Abstract

We conjecture that index formulas for K-theory classes on the moduli of holomorphic G-bundles over a compact Riemann surface ∑ are controlled, in a precise way, by Frobenius algebra deformations of the Verlinde algebra of G. The Frobenius algebras in question are twisted K-theories of G, equivariant under the conjugation action, and the controlling device is the equivariant Gysin map along the ‘product of commutators’ from G2g to G. The conjecture is compatible with naïve virtual localization of holomorphic bundles, from G to its maximal torus; this follows by localization in twisted K-theory.

Introduction

Let G be a compact Lie group and let M be the moduli space of flat G-bundles on a closed Riemann surface ∑ of genus g. By well-known results of Narasimhan, Seshadri and Ramanathan [NS], [R], this is also the moduli space of stable holomorphic principal bundles over ∑ for the complexified group G; as a complex variety, it carries a fundamental class in complex K-homology.

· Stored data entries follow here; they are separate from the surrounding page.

Relaxed structures: Hf3ZrO8

In Hf3ZrO8, every Zr atom was replaced by Ti, Ge or Sn. Each began in the structure of Hf3ZrO8, and the atoms and the lattice relaxed within its symmetry.

Hf3GeO8 (Amm2), unstable to distortion according to a learned potential, relaxed in PBEsol (VASP):
{"group": "Amm2", "cell": {"a": 3.537, "b": 6.89, "c": 10.494}, "sites": [["Ge", "2a", 0, 0, 0.5034], ["Hf", "2a", 0, 0, 0.0018], ["Hf", "4e", 0.5, 0.2464, 0.2482], ["O", "2b", 0.5, 0, 0.0949], ["O", "2b", 0.5, 0, 0.3362], ["O", "2b", 0.5, 0, 0.5814], ["O", "2b", 0.5, 0, 0.8492], ["O", "4d", 0, 0.2312, 0.4128], ["O", "4d", 0, 0.2433, 0.6555]]}

Hf3TiO8 (Amm2), held on the lattice of Hf3ZrO8, relaxed in PBEsol (VASP):
{"group": "Amm2", "cell": {"a": 3.561, "b": 7.12, "c": 10.284}, "sites": [["Hf", "2a", 0, 0, 0.0011], ["Hf", "4e", 0.5, 0.2468, 0.2499], ["O", "2b", 0.5, 0, 0.0985], ["O", "2b", 0.5, 0, 0.3455], ["O", "2b", 0.5, 0, 0.5856], ["O", "2b", 0.5, 0, 0.8477], ["O", "4d", 0, 0.2405, 0.4081], ["O", "4d", 0, 0.2492, 0.6538], ["Ti", "2a", 0, 0, 0.4979]]}
Relaxed structures: MgZnPb4Sn2Se4S4

Hydrostatic pressure was applied to MgZnPb4Sn2Se4S4. The atoms and the lattice relaxed at each pressure.

MgZnPb4Sn2Se4S4 (Pm), at 2 GPa, relaxed in PBEsol (VASP):
{"group": "Pm", "cell": {"a": 7.075, "b": 4.025, "c": 13.437, "beta": 100.81}, "sites": [["Mg", "1b", 0.0061, 0.5, 0.5141], ["Pb", "1a", 0.2465, 0, 0.7536], ["Pb", "1a", 0.7509, 0, 0.2415], ["Pb", "1b", 0.2479, 0.5, 0.2527], ["Pb", "1b", 0.7539, 0.5, 0.7489], ["S", "1a", 0.6625, 0, 0.8817], ["S", "1a", 0.8998, 0, 0.616], ["S", "1b", 0.0981, 0.5, 0.8904], ["S", "1b", 0.3471, 0.5, 0.6254], ["Se", "1a", 0.1156, 0, 0.3946], ["Se", "1a", 0.3449, 0, 0.108], ["Se", "1b", 0.6455, 0.5, 0.3895], ["Se", "1b", 0.8846, 0.5, 0.104], ["Sn", "1a", 0.5009, 0, 0.5086], ["Sn", "1b", 0.5005, 0.5, 0.9907], ["Zn", "1a", 0.9951, 0, 0.9802]]}

MgZnPb4Sn2Se4S4 (Pm), at 4 GPa, relaxed in PBEsol (VASP):
{"group": "Pm", "cell": {"a": 7.016, "b": 3.974, "c": 13.327, "beta": 100.84}, "sites": [["Mg", "1b", 0.0065, 0.5, 0.5138], ["Pb", "1a", 0.2468, 0, 0.756], ["Pb", "1a", 0.75, 0, 0.2414], ["Pb", "1b", 0.249, 0.5, 0.2535], ["Pb", "1b", 0.7533, 0.5, 0.7472], ["S", "1a", 0.6595, 0, 0.88], ["S", "1a", 0.8999, 0, 0.6152], ["S", "1b", 0.0978, 0.5, 0.8908], ["S", "1b", 0.3479, 0.5, 0.6255], ["Se", "1a", 0.1158, 0, 0.3949], ["Se", "1a", 0.3467, 0, 0.1083], ["Se", "1b", 0.6469, 0.5, 0.3891], ["Se", "1b", 0.8867, 0.5, 0.1021], ["Sn", "1a", 0.5009, 0, 0.5098], ["Sn", "1b", 0.4996, 0.5, 0.9898], ["Zn", "1a", 0.9927, 0, 0.9826]]}

MgZnPb4Sn2Se4S4 (Pm), at 8 GPa, relaxed in PBEsol (VASP):
{"group": "Pm", "cell": {"a": 6.929, "b": 3.897, "c": 13.127, "beta": 101.16}, "sites": [["Mg", "1b", 0.0066, 0.5, 0.5132], ["Pb", "1a", 0.248, 0, 0.759], ["Pb", "1a", 0.749, 0, 0.241], ["Pb", "1b", 0.2501, 0.5, 0.2543], ["Pb", "1b", 0.7522, 0.5, 0.7445], ["S", "1a", 0.6592, 0, 0.8789], ["S", "1a", 0.9014, 0, 0.6144], ["S", "1b", 0.0966, 0.5, 0.8907], ["S", "1b", 0.3473, 0.5, 0.626], ["Se", "1a", 0.1154, 0, 0.3955], ["Se", "1a", 0.3467, 0, 0.1078], ["Se", "1b", 0.6474, 0.5, 0.3895], ["Se", "1b", 0.8869, 0.5, 0.1013], ["Sn", "1a", 0.5013, 0, 0.5115], ["Sn", "1b", 0.4989, 0.5, 0.9882], ["Zn", "1a", 0.9931, 0, 0.9842]]}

This paper is concerned with index formulas for vector bundles over M. The analogous problem in cohomology – integration formulas over M for top degree polynomials in the tautological generators – has been extensively studied [N], [K], [D], [Th], [W], and, for the smooth versions of M, the moduli of vector bundles of fixed degree co-prime to the rank, it was completely solved in [JK]. In that situation, the tautological classes generate the rational cohomology ring H*(M; ℚ).